Book review: The Great Quake by Henry Fountain

The thirty-second book I read in 2018 was The Great Quake: How the Biggest Earthquake in North America Changed Our Understanding of the Planet by Henry Fountain.  Like The Great Influenza, this book tells a story that ought to be compelling but in the end ... isn't.

Fountain does try.  The book opens with geologists flying in to Anchorage two days after the disaster to examine the damage and learn what they can from the Good Friday 1964 quake.  From there, Fountain jumps back in time to describe the towns and residents that were to be irrevocably changed in the quake.  He alternates these chapters with background about his main character, a geologist named George Plafker who was his main source of information.  It's not until about halfway through the book that the quake hits; the remainder of the pages deals with the casualties and survivors and the lessons scientists drew from the quake.

Unfortunately, few of the stories of those who lived or died are detailed enough to draw the reader into their tragedies.  In large part, undoubtedly, this is due to the sheer passage of time between the event and the writing of the book; not enough of the bereaved could be contacted to tell their own or their lost loved ones' stories.  Also, due to the sheer destruction, many of those who lived through the quake left the immediate area afterward and started over elsewhere, making them harder to track down.  In addition, there is a language and cultural barrier with the Native Americans whose villages were some of the hardest hit which might have dissuaded them from sharing their experiences.

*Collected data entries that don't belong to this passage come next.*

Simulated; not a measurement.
{"formula": "Bi4V2O11", "space_group": "P1", "property": "electric field gradients and quadrupole couplings", "method": {"name": "r²SCAN", "program": "dft", "known_error": "In our tests on 74 crystals, 83 quadrupole couplings of various elements lay typically 10% from the measured ones, and within 25% four times in five, though small ones can be far off."}, "notes": ["The gradients are for atoms at rest. Vzz is the tensor's principal value of largest size. A coupling is the size of eQVzz/h, for the isotope's tabulated quadrupole moment Q (Stone, IAEA, INDC(NDS)-0833, 2021, and for Bi arXiv:2503.19488). A site's number counts its element's sites in the structure's order. The gradients are calculated with harder PAW data than usual, which can change the gradients at elements other than Bi by about a tenth.", "Spin–orbit coupling is left out, which can move the gradients at and beside Bi. In our tests it moved some heavy elements' by next to nothing, and Bi's in Bi₂Se₃ by over half.", "The remaining notes are on the crystal's structure and ground state.", "With spin–orbit coupling a gap in r²SCAN is usually too narrow, so it needn't be nearer the real one than the gap without."], "caution": "Some of these results are doubtful; see the notes after them.", "structure": {"cell": {"a": 5.711, "b": 6.886, "c": 8.475, "alpha": 76.56, "beta": 75.04, "gamma": 69.87}, "sites": [["Bi", "1a", 0, 0, 0], ["Bi", "1a", 0.0736, 0.4235, 0.6472], ["Bi", "1a", 0.579, 0.604, 0.3436], ["Bi", "1a", 0.9062, -0.0051, 0.5398], ["V", "1a", 0.4451, 0.1384, 0.2945], ["V", "1a", 0.5839, 0.8214, 0.9024], ["O", "1a", 0.0208, 0.059, 0.7404], ["O", "1a", 0.1744, 0.0928, 0.2877], ["O", "1a", 0.217, 0.6985, 0.5122], ["O", "1a", 0.3456, 0.7186, 0.011], ["O", "1a", 0.4012, 0.297, 0.4414], ["O", "1a", 0.4439, 0.0746, 0.8564], ["O", "1a", 0.5894, 0.2403, 0.1142], ["O", "1a", 0.659, 0.8958, 0.3561], ["O", "1a", 0.7524, 0.7292, 0.7172], ["O", "1a", 0.7974, 0.7762, 0.0321], ["O", "1a", 0.8289, 0.4218, 0.5027]], "relaxed_in": "r²SCAN", "starting_structure": "a calculated one from the Alexandria database"}, "values": {"sites": {"Bi1": {"Vzz_1e21_V_per_m2": -35.6, "asymmetry": 0.55, "Vzz_axis": "at 40° to its shortest bond (to O)", "isotope": "209Bi", "quadrupole_coupling_size_MHz": 363, "highest_NQR_line_MHz": 59.0}, "Bi2": {"Vzz_1e21_V_per_m2": -50.0, "asymmetry": 0.45, "Vzz_axis": "at 21° to its shortest bond (to O)", "isotope": "209Bi", "quadrupole_coupling_size_MHz": 510, "highest_NQR_line_MHz": 83.6}, "Bi3": {"Vzz_1e21_V_per_m2": 37.0, "asymmetry": 0.8, "Vzz_axis": "at 77° to its shortest bond (to O)", "isotope": "209Bi", "quadrupole_coupling_size_MHz": 377, "highest_NQR_line_MHz": 59.5}, "Bi4": {"Vzz_1e21_V_per_m2": 30.8, "asymmetry": 0.92, "Vzz_axis": "at 84° to its shortest bond (to O)", "isotope": "209Bi", "quadrupole_coupling_size_MHz": 314, "highest_NQR_line_MHz": 48.6}, "V1": {"Vzz_1e21_V_per_m2": -3.59, "asymmetry": 0.67, "isotope": "51V", "quadrupole_coupling_size_MHz": 4.51, "highest_NQR_line_MHz": 0.922}, "V2": {"Vzz_1e21_V_per_m2": -2.73, "asymmetry": 0.62, "isotope": "51V", "quadrupole_coupling_size_MHz": 3.44, "highest_NQR_line_MHz": 0.707}, "O1": {"Vzz_1e21_V_per_m2": 9.04, "asymmetry": 0.54, "isotope": "17O", "quadrupole_coupling_size_MHz": 5.59, "highest_NQR_line_MHz": 1.6}, "O2": {"Vzz_1e21_V_per_m2": 2.59, "asymmetry": 0.47, "isotope": "17O", "quadrupole_coupling_size_MHz": 1.6, "highest_NQR_line_MHz": 0.462}, "O3": {"Vzz_1e21_V_per_m2": -7.77, "asymmetry": 0.55, "isotope": "17O", "quadrupole_coupling_size_MHz": 4.81, "highest_NQR_line_MHz": 1.37}, "O4": {"Vzz_1e21_V_per_m2": 2.46, "asymmetry": 0.75, "isotope": "17O", "quadrupole_coupling_size_MHz": 1.52, "highest_NQR_line_MHz": 0.419}, "O5": {"Vzz_1e21_V_per_m2": 3.45, "asymmetry": 0.57, "isotope": "17O", "quadrupole_coupling_size_MHz": 2.14, "highest_NQR_line_MHz": 0.608}, "O6": {"Vzz_1e21_V_per_m2": 1.14, "asymmetry": 0.74, "isotope": "17O", "quadrupole_coupling_size_MHz": 0.708, "highest_NQR_line_MHz": 0.196}, "O7": {"Vzz_1e21_V_per_m2": -2.23, "asymmetry": 0.85, "isotope": "17O", "quadrupole_coupling_size_MHz": 1.38, "highest_NQR_line_MHz": 0.374}, "O8": {"Vzz_1e21_V_per_m2": -4.15, "asymmetry": 0.96, "isotope": "17O", "quadrupole_coupling_size_MHz": 2.57, "highest_NQR_line_MHz": 0.683}, "O9": {"Vzz_1e21_V_per_m2": -3.72, "asymmetry": 0.22, "isotope": "17O", "quadrupole_coupling_size_MHz": 2.3, "highest_NQR_line_MHz": 0.683}, "O10": {"Vzz_1e21_V_per_m2": 4.57, "asymmetry": 0.75, "isotope": "17O", "quadrupole_coupling_size_MHz": 2.83, "highest_NQR_line_MHz": 0.78}, "O11": {"Vzz_1e21_V_per_m2": 10.3, "asymmetry": 0.4, "isotope": "17O", "quadrupole_coupling_size_MHz": 6.35, "highest_NQR_line_MHz": 1.85}}}, "ground_state": {"method": "r²SCAN", "program": "dft", "energy_above_hull_meV_per_atom": 80, "magnetic_order": "none"}, "notes_on_the_results": {"notes": ["By Löwdin's projections, Bi1's p orbital along the axis of Vzz holds 0.61 electrons, and the two across it 0.50 each on average; Bi2's p orbital along the axis of Vzz holds 0.63 electrons, and the two across it 0.50 each on average; Bi3's p orbital along the axis of Vzz holds 0.48 electrons, and the two across it 0.56 each on average. These counts move charge from anions to cations, so they compare only between sites with like neighbours, and to about 0.03 electron. In our tests an imbalance of under 0.2 electron followed the gradient poorly.", "Where the asymmetry is near 1, Vzz's sign and axis say little.", "The remaining notes are on the crystal's structure and ground state.", "Such an estimate is often off by about 10 meV per atom. The estimate rests on a structure that a learned potential relaxed, and DFT didn't.", "Another structure of this formula, one from the Materials Project in space group P2_1/c, lies 75 meV per atom below the crystal.", "Without spin–orbit coupling, a wide gap in r²SCAN of an oxide of Bi is typically within about 10% of the measured edge of absorption."]}, "run_times": {"this_property": ["r²SCAN single point with electric field gradients (17 atoms, 140 k-points, 800 eV cutoff): 69 s on 16 vCPUs (Intel Xeon).", "r²SCAN single point (17 atoms, 140 k-points): 40 s on 16 vCPUs (Intel Xeon).", "Together these used 29 vCPU-minutes."]}}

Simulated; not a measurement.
{"formula": "Rb3Ac2NpSe6", "space_group": "C2/m", "property": "a calculation that gave no result", "of": {"calculation": "an absorption spectrum", "settings": {"gap": "HSE06", "wavelength": 589, "thickness": 500}}, "method": {"name": "an absorption spectrum, for the crystal as relaxed in r²SCAN+rVV10", "program": "dft"}, "notes": ["The remaining notes are on the crystal's structure and ground state.", "A partly filled 5f shell has several states in r²SCAN, and a calculation can end in one that is up to 0.1 eV per atom above the lowest, with another gap and another ranking of the magnetic orders.", "The ground state's moments on neptunium are the spins alone, without the orbital moments that spin–orbit coupling brings. The real moments on neptunium, and their order, may be quite different, or they may vanish.", "With moments on an open 5f shell, the gap in r²SCAN+rVV10 was typically one to two thirds of HSE06's in our tests, both without spin–orbit coupling, which may narrow them.", "With spin–orbit coupling a gap in r²SCAN+rVV10 is usually too narrow, so it needn't be nearer the real one than the gap without.", "r²SCAN+rVV10 can choose the wrong magnetic order, or give one to a crystal that really has none."], "caution": "The crystal's structure or ground state is in some doubt; see the notes after the results.", "structure": {"cell": {"a": 7.795, "b": 13.493, "c": 8.321, "beta": 108.16}, "sites": [["Rb", "2a", 0, 0, 0], ["Rb", "4g", 0, 0.3315, 0], ["Ac", "4h", 0, 0.1662, 0.5], ["Np", "2d", 0, 0.5, 0.5], ["Se", "4i", 0.2484, 0, 0.7083], ["Se", "8j", 0.2301, 0.3396, 0.7078]], "relaxed_in": "r²SCAN+rVV10", "starting_structure": "a calculated one from the Alexandria database"}, "ground_state": {"method": "r²SCAN+rVV10", "program": "dft", "energy_above_hull_meV_per_atom": 6, "magnetic_order": "ferromagnetic", "kind_of_order_is_decided_in_this_method": false}, "notes_on_the_results": {"notes": ["The electrons settled in another state when the spectrum was calculated.", "The remaining notes are on the crystal's structure and ground state.", "The magnetic order is undecided, since the lowest states are too close to rank with confidence.", "The gap depends on the order: in r²SCAN+rVV10 and on the same k-points, another state, with opposed spins and no net moment, has a gap that is 0.11 eV wider."]}, "run_times": {"this_calculation": ["r²SCAN+rVV10 single point with independent-particle optics (12 atoms, 96 k-points, 1 k-point for the optics, 57 empty bands, spin-polarised): 16 min on 16 vCPUs (Intel Xeon)."]}}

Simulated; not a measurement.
{"formula": "Mg4ZrN4", "space_group": "P-1", "property": "point defect", "of": {"defect": "Zr on Mg's site", "site": ["Mg", "2i", 0.2402, 0.5535, 0.9287]}, "method": {"name": "DD-RSH-CAM supercell at one k-point, with the atoms held where r²SCAN left them after a search in PBEsol, and corrected for its size", "program": "VASP 6.6.1, with our DFT code for the band gap and the permittivities, and pydefect 0.10.1 for the correction"}, "notes": ["The remaining notes are on the crystal's structure and ground state.", "The gap in r²SCAN is typically 20 to 30% too narrow, by our tests."], "caution": "Some of these results are doubtful; see the notes after them.", "values": {"stable_charges": null, "transition_levels": null}, "structure": {"cell": {"a": 5.596, "b": 5.639, "c": 8.385, "alpha": 70.53, "beta": 81.18, "gamma": 67.37}, "sites": [["Mg", "2i", 0.2175, 0.3341, 0.2824], ["Mg", "2i", 0.2402, 0.5535, 0.9287], ["Mg", "2i", 0.2445, 0.9963, 0.0808], ["Mg", "2i", 0.2572, 0.7359, 0.5003], ["Zr", "2i", 0.2306, 0.1092, 0.7172], ["N", "2i", 0.0056, 0.0846, 0.3043], ["N", "2i", 0.0219, 0.3168, 0.8826], ["N", "2i", 0.3465, 0.3388, 0.4947], ["N", "2i", 0.4952, 0.8009, 0.8993]], "relaxed_in": "r²SCAN", "starting_structure": "a calculated one from the Materials Project"}, "ground_state": {"method": "r²SCAN", "program": "our DFT code", "energy_above_hull_meV_per_atom": 115, "magnetic_order": "none"}, "notes_on_the_results": {"notes": ["Charges from +2 to 0 were calculated, in a supercell of 72 atoms whose images lie 10.4 Å apart. There, at one mean-value k-point, away from Γ, VASP relaxed twelve defect structures with PBEsol, and then, with r²SCAN, the best at each charge that the defect held. A relaxation stops, often at its first step in the second functional, once it is predicted to gain under 4 meV more in the first or 8 meV in the second, and that gain is counted. One that runs out of steps may have up to 50 meV left. The size correction (after Kumagai and Oba) uses a static permittivity of 12.3 to 16.7 by axis. Of three sites it is on the one that is lowest at a charge of +2, by 0.19 and 0.19 eV in PBEsol. Its other charges were started only there, and on another site its levels may differ. Of the four sites that Mg has, only three were calculated.", "VASP then ran DD-RSH-CAM on two of the defect's structures and on the perfect cell, with the atoms held. Those are the states that were stable in r²SCAN or might become so, with any other spin that lay lowest in PBEsol but that neither of the two could hold, and the hybrid hasn't tested any other charge. The valence-band top is the perfect cell's highest level, moved by r²SCAN's step from its k-point to the true top, and the gap of 2.9 eV is DD-RSH-CAM's by our DFT code. DD-RSH-CAM's share of exact exchange falls from 100% at short range to 18% at long range, which is the inverse of the crystal's electronic permittivity, and is half way between at 0.4 Å. Where a band edge is made of d levels whose shell isn't full, DD-RSH-CAM's gap can be far too wide: by 1 to 3 eV in the monoxides from MnO to NiO (Liu et al., 2020, J. Phys.: Condens. Matter 32, 015502). In our tests it is 0.7 eV too wide in TiO₂, whose shell is empty, and in LiCoO₂, whose cobalt has no moment, it is 6.5 eV where HSE06 gives 4.2.", "Its levels in DD-RSH-CAM aren't settled, since at a charge of +1 a carrier has a wide orbital, which in so small a cell gains up to 0.3 eV too much by exchange with itself.", "Counting from the valence-band top, the study from r²SCAN's energies, in HSE06's gap of 2.4 eV, has (+2/+1) shallow, about 0.1 eV from the conduction-band bottom by a hydrogen-like model; (+1/0) shallow, about 0.026 eV from the conduction-band bottom by a hydrogen-like model.", "These further numbers aren't settled. By DD-RSH-CAM's own states, at +2 and +1, (+2/+1) lies 0.13 eV below the conduction-band bottom. The energy of so spread an electron depends on the cell. At its one k-point, the perfect crystal's lowest empty level lies 0.75 eV above the conduction-band bottom, and the electron gains up to 0.34 eV by exchange with itself."], "on_the_method": {"known_error": "This sort of defect wasn't checked systematically, but donors' levels deeper than 0.1 eV were 0.4 eV from measured ones on average, and anion vacancies' 0.2 eV."}}, "run_times": {"this_property": ["Our DFT code, r²SCAN DFPT permittivity and Born charges with their ground state (18 atoms, 75 k-points, further k-points of its own for the field's response): 48 s on 16 vCPUs (AMD EPYC).", "Our DFT code, RPA@r²SCAN dielectric matrix at one q-point with its ground state (18 atoms, 4 k-points, 960 empty bands, 150 eV screening cutoff): 29 s on 16 vCPUs (AMD EPYC).", "Our DFT code, DD-RSH-CAM single point (18 atoms, 48 k-points): 2.0 min on 16 vCPUs (AMD EPYC).", "Our DFT code, DD-RSH-CAM's screened stand-in single point with band energies (18 atoms, 48 k-points, bands at 2 k-points): 92 s on 16 vCPUs (AMD EPYC).", "Our DFT code, r²SCAN single point (18 atoms, 48 k-points): 8 s on 4 vCPUs (AMD EPYC 9R45).", "Our DFT code, HSE06 single point with band energies (18 atoms, 48 k-points, bands at 2 k-points): 1.9 min on 16 vCPUs (AMD EPYC).", "Our DFT code, r²SCAN single point with band energies (18 atoms, 90 k-points, bands at 4 k-points): 8 s on 16 vCPUs (AMD EPYC).", "Our DFT code, r²SCAN DFPT Γ-point phonons, permittivity and Born charges with their ground state (18 atoms, 75 k-points, further k-points of its own for the field's response): 71 s on 16 vCPUs (AMD EPYC).", "pydefect, finite-size charge corrections, 11 runs: 2 to 3 s each on 4 vCPUs, summing to 27 s.", "Its runs, timed or not, include those on the perfect crystal, and the semilocal search for the defect's structures."]}}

Whatever the reason, the dead are hard to empathize with.  Due to the small number of families of one of the villages destroyed by the quake, many of them had similar or identical names, which makes it hard to keep track of who survives and who is lost.  Also, Fountain is limited by who he has been able to interview all these years later.  One of the most haunted deaths is that of a woman in Anchorage whose car is crushed by a stone facade which fell off of a department store; Fountain relates the story of a woman who witnessed this death, but the identity of the woman who died, what she was doing before the quake, and who mourned her after her passing remain untold. 

As indicated by the long subtitle, a major focus of this book is on the confirmation of the theory of plate tectonics which resulted from the study of the Good Friday quake.  It's interesting that plate tectonics was vehemently rejected by reputable scientists after Alfred Wegener proposed it, in large part merely because he was a meteorologist and geologists bristled at the concept of anyone but themselves coming up with such a breakthrough.  Like the initial vitriol directed at Hoyle's Big Bang theory, it puts the lie to the fiction that science, at least as personified by scientists, is objective and disinterested.